Filter the records below and copy every line containing the word "lowest".

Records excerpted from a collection
<<<<

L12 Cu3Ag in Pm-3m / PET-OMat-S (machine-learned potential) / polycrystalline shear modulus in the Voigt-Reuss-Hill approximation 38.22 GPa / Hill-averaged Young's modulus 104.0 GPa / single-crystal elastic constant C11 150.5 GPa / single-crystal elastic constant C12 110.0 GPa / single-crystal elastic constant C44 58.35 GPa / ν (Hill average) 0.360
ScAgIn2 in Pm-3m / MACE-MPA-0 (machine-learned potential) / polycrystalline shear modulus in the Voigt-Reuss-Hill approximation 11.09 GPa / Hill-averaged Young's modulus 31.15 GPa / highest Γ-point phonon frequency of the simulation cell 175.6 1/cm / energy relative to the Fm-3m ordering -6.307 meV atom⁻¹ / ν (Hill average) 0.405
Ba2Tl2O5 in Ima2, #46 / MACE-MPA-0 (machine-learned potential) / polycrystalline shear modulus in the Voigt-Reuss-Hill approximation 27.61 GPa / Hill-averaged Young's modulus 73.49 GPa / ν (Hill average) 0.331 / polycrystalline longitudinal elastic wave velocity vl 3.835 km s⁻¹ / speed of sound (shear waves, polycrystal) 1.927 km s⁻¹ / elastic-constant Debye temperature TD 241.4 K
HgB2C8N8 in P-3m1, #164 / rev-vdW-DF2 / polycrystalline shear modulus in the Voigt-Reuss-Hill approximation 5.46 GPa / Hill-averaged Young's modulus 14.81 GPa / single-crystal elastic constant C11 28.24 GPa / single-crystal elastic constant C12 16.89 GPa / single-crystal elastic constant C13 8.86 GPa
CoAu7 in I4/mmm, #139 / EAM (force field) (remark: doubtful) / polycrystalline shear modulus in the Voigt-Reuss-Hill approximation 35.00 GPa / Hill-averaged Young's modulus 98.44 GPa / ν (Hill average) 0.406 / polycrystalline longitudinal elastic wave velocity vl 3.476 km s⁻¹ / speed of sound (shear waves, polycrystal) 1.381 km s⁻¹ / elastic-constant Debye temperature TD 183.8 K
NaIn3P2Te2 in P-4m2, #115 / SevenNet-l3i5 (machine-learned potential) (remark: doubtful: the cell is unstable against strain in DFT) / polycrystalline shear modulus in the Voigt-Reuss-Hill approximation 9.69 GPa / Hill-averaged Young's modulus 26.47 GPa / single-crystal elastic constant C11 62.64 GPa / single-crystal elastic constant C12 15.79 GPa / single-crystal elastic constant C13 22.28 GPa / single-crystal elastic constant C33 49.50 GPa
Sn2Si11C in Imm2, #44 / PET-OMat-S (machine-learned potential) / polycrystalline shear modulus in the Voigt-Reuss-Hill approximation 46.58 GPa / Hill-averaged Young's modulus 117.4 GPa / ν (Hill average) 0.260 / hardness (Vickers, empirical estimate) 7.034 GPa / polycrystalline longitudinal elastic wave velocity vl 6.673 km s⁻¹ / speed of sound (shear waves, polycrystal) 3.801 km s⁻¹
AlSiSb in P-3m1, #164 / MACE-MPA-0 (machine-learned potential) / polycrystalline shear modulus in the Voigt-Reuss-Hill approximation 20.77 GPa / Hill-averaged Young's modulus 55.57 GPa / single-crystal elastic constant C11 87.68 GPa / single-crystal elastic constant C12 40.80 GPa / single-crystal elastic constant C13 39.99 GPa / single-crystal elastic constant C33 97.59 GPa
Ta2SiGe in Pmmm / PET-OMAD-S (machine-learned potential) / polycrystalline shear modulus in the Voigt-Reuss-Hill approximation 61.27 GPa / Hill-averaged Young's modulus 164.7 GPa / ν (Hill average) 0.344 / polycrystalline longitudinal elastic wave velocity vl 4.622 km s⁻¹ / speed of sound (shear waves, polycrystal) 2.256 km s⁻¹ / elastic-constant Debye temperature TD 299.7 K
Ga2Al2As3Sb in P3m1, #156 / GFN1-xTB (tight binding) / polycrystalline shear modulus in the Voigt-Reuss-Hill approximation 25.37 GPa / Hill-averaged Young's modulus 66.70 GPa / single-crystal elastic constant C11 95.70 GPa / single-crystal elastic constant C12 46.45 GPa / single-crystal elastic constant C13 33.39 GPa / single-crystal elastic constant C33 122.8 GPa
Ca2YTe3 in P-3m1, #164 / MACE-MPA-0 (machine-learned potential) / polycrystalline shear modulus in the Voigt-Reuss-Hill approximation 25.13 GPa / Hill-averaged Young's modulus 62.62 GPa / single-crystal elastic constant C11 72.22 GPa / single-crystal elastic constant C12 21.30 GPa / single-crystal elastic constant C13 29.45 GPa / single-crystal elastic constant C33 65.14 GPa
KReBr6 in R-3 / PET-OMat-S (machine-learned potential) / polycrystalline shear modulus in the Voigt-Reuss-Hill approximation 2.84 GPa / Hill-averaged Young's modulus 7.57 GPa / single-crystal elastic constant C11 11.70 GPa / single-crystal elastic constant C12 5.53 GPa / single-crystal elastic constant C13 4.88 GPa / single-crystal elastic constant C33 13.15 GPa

>>>>
<<<<

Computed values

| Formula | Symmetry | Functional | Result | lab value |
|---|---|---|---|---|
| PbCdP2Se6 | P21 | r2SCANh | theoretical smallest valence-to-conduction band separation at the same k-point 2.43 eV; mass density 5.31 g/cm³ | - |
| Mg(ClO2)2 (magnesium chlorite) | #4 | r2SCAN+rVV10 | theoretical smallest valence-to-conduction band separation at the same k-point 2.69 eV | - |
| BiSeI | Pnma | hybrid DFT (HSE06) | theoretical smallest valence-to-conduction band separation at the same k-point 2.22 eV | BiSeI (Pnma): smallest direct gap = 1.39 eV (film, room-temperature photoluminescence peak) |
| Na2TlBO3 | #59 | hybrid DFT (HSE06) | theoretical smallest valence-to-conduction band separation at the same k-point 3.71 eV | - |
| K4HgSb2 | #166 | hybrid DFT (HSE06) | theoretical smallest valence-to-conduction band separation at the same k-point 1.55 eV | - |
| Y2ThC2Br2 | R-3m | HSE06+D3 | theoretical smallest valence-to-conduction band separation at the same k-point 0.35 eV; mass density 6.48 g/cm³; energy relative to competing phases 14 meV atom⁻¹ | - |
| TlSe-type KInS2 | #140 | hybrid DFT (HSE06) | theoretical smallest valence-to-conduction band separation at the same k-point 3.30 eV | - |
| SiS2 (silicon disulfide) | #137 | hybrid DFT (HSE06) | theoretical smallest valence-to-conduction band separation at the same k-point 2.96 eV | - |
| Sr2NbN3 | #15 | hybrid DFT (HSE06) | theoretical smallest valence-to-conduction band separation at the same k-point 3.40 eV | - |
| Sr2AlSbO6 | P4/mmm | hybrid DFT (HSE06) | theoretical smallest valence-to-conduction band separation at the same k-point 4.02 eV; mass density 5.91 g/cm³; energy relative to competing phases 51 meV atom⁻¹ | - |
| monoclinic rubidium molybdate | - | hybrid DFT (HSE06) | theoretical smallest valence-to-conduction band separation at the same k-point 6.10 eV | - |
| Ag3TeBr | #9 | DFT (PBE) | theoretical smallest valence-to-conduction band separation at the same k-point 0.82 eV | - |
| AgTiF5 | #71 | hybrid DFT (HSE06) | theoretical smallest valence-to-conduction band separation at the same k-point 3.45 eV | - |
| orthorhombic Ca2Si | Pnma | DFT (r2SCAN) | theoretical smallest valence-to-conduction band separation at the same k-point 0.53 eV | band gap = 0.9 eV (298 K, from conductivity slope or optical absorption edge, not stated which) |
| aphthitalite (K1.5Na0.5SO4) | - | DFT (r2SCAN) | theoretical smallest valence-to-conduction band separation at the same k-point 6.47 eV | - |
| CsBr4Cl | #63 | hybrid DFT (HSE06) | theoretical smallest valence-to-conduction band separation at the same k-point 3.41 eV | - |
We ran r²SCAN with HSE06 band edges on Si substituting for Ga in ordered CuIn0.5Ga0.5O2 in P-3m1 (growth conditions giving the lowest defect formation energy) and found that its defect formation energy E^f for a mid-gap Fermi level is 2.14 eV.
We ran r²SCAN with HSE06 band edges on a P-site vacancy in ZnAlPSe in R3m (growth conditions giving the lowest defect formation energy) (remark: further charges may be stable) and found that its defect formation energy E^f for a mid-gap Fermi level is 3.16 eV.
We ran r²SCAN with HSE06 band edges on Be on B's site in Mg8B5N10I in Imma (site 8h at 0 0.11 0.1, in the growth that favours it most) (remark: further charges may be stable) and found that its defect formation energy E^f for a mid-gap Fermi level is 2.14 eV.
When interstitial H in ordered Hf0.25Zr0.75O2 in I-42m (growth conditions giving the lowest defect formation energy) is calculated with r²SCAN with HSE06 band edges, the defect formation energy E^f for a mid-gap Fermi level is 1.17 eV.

>>>>
<<<<

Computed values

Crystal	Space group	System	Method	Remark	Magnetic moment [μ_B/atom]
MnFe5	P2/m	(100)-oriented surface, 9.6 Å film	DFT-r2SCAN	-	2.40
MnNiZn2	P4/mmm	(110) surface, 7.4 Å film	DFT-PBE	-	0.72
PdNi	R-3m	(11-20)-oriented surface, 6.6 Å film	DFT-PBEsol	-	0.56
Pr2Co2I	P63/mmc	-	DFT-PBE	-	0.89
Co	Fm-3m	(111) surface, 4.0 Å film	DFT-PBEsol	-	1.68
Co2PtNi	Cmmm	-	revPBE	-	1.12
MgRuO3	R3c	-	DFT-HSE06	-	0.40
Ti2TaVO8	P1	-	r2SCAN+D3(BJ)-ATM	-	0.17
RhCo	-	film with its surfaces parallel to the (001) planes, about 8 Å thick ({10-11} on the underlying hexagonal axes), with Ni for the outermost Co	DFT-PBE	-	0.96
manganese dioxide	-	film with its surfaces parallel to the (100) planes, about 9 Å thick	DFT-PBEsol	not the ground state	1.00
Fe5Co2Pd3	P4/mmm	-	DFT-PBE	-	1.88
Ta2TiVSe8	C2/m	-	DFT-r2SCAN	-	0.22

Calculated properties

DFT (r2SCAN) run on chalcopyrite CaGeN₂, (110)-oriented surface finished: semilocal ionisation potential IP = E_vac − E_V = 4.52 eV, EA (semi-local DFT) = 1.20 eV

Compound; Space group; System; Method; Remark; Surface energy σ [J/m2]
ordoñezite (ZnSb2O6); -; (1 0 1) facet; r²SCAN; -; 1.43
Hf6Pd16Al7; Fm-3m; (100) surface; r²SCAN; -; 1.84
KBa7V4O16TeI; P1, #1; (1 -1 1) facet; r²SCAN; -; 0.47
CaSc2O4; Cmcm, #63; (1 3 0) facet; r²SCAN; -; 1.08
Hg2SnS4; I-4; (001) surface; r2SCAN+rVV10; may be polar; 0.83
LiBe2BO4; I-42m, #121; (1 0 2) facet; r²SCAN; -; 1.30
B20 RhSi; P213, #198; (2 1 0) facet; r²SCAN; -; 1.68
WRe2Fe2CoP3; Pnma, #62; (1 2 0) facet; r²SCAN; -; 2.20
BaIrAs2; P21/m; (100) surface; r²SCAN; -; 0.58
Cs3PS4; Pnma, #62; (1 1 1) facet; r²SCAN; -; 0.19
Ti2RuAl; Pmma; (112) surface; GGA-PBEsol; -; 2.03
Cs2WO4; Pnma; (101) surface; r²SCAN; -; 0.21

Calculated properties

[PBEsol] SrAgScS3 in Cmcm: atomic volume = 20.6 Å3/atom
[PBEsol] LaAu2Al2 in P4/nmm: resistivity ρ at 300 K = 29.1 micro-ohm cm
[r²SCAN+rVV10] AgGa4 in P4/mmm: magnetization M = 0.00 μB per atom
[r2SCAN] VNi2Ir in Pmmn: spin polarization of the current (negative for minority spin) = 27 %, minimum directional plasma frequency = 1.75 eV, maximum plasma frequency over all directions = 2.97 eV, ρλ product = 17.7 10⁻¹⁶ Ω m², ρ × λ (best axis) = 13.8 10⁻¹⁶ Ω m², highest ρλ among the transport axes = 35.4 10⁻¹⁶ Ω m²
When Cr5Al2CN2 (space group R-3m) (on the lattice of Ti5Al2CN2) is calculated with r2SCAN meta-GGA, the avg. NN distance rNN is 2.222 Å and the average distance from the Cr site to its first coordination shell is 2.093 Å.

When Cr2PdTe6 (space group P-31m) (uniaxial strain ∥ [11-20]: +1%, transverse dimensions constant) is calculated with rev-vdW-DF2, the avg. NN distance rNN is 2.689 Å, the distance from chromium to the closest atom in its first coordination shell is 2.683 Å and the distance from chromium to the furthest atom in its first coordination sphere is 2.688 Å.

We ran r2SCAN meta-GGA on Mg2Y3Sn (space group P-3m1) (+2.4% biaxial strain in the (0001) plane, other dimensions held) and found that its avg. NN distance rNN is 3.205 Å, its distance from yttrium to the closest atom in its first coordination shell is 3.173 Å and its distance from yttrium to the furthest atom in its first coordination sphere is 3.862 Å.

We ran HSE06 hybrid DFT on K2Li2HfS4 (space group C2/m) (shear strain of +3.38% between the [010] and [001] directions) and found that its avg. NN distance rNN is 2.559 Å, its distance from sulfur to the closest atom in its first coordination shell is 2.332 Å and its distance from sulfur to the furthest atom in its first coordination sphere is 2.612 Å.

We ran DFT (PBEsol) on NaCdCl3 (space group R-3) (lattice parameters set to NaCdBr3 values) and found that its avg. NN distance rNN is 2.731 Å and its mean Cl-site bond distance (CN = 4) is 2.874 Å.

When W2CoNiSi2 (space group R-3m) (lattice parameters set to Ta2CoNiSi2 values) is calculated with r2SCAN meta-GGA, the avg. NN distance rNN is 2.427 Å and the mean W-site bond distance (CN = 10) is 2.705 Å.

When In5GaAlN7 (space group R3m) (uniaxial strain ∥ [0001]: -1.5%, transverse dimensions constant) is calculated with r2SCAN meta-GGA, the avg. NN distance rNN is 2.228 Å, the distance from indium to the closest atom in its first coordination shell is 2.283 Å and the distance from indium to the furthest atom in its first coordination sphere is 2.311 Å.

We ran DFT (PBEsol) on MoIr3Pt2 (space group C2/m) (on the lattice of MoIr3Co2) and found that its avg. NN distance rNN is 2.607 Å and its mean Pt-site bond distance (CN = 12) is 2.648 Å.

>>>>

Answer to the problem:
We ran r²SCAN with HSE06 band edges on Si substituting for Ga in ordered CuIn0.5Ga0.5O2 in P-3m1 (growth conditions giving the lowest defect formation energy) and found that its defect formation energy E^f for a mid-gap Fermi level is 2.14 eV.
We ran r²SCAN with HSE06 band edges on a P-site vacancy in ZnAlPSe in R3m (growth conditions giving the lowest defect formation energy) (remark: further charges may be stable) and found that its defect formation energy E^f for a mid-gap Fermi level is 3.16 eV.
When interstitial H in ordered Hf0.25Zr0.75O2 in I-42m (growth conditions giving the lowest defect formation energy) is calculated with r²SCAN with HSE06 band edges, the defect formation energy E^f for a mid-gap Fermi level is 1.17 eV.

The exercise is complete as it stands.